Just switch the damn things off
I'd love for that to happen, but I've reluctantly come to the conclusion that it's never going to happen.
AI will only play a larger role in our future than it does in our current day, with what is likely to be large scale job losses through increased automation. I've got about a decade left in my career, and I'm switching all my future upskilling to working with AI because, sadly, its that or get crushed by it.
Think about all those 20 deep hierarchies in the public sector - most of you are in one - once you remove those at the coalface in public facing roles, and you remove the top tier interacting with ministers etc, its probably most of the organisation. All of those roles are massively at risk, because their main function is writing reports which get incorporated into the next level of reporting above. That can all be readily automated now. Its not just the number of jobs in the public sector at risk though, its all those career paths folks assumed they'd have that won't exist in what has to now become a much flatter hierarchy.

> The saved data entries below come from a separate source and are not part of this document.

r2SCAN, static, by perturbation theory gives tetragonal Na₄Sn₃S₈ in P-4 a static Kurtz–Perry coefficient dKP of 6.57 pm/V and a max. static d_eff (all polarizations parallel) of 8.98 pm/V.
r2SCAN, static, by perturbation theory predicts that tetragonal CaBiO₂I in I4mm has a static Kurtz–Perry coefficient dKP of 10.72 pm/V and a max. static d_eff (all polarizations parallel) of 12.71 pm/V.
r2SCAN, static, by perturbation theory predicts that monoclinic IrSCl₃ in Cm has a static Kurtz–Perry coefficient dKP of 9.85 pm/V and a max. static d_eff (all polarizations parallel) of 22.12 pm/V.
r2SCAN, static, by perturbation theory predicts that tetragonal Li₄AgI₅ in I-4 has a static Kurtz–Perry coefficient dKP of 0.83 pm/V and a max. static d_eff (all polarizations parallel) of 1.14 pm/V.
r2SCAN, static, by perturbation theory gives trigonal LiPbBO₃ in P3 a static Kurtz–Perry coefficient dKP of 5.92 pm/V and a max. static d_eff (all polarizations parallel) of 8.96 pm/V.
r2SCAN, static, by perturbation theory gives monoclinic cesium tetrathiotungstate in Pm a static Kurtz–Perry coefficient dKP of 3.76 pm/V and a max. static d_eff (all polarizations parallel) of 7.82 pm/V.
r2SCAN, static, by perturbation theory gives triclinic BaBeSn₂S₆ in P1 a static Kurtz–Perry coefficient dKP of 18.72 pm/V and a max. static d_eff (all polarizations parallel) of 32.21 pm/V.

Out in the private sector, the job losses, at least in tech, are well in train already. Linked in is full of folks that haven't worked in 12+ months due to not being able to find the next job thanks to greatly reduced hiring. The tax base is very likely to be meaningfully smaller over the next decade and so that will further force the state to cut its cloth according to its means, because we can't default on the massive public sector debt we're carrying already.
There's gonna be hard times to come, so yeah, I'd love to just switch the damn things off for a few years, but its not going to happen.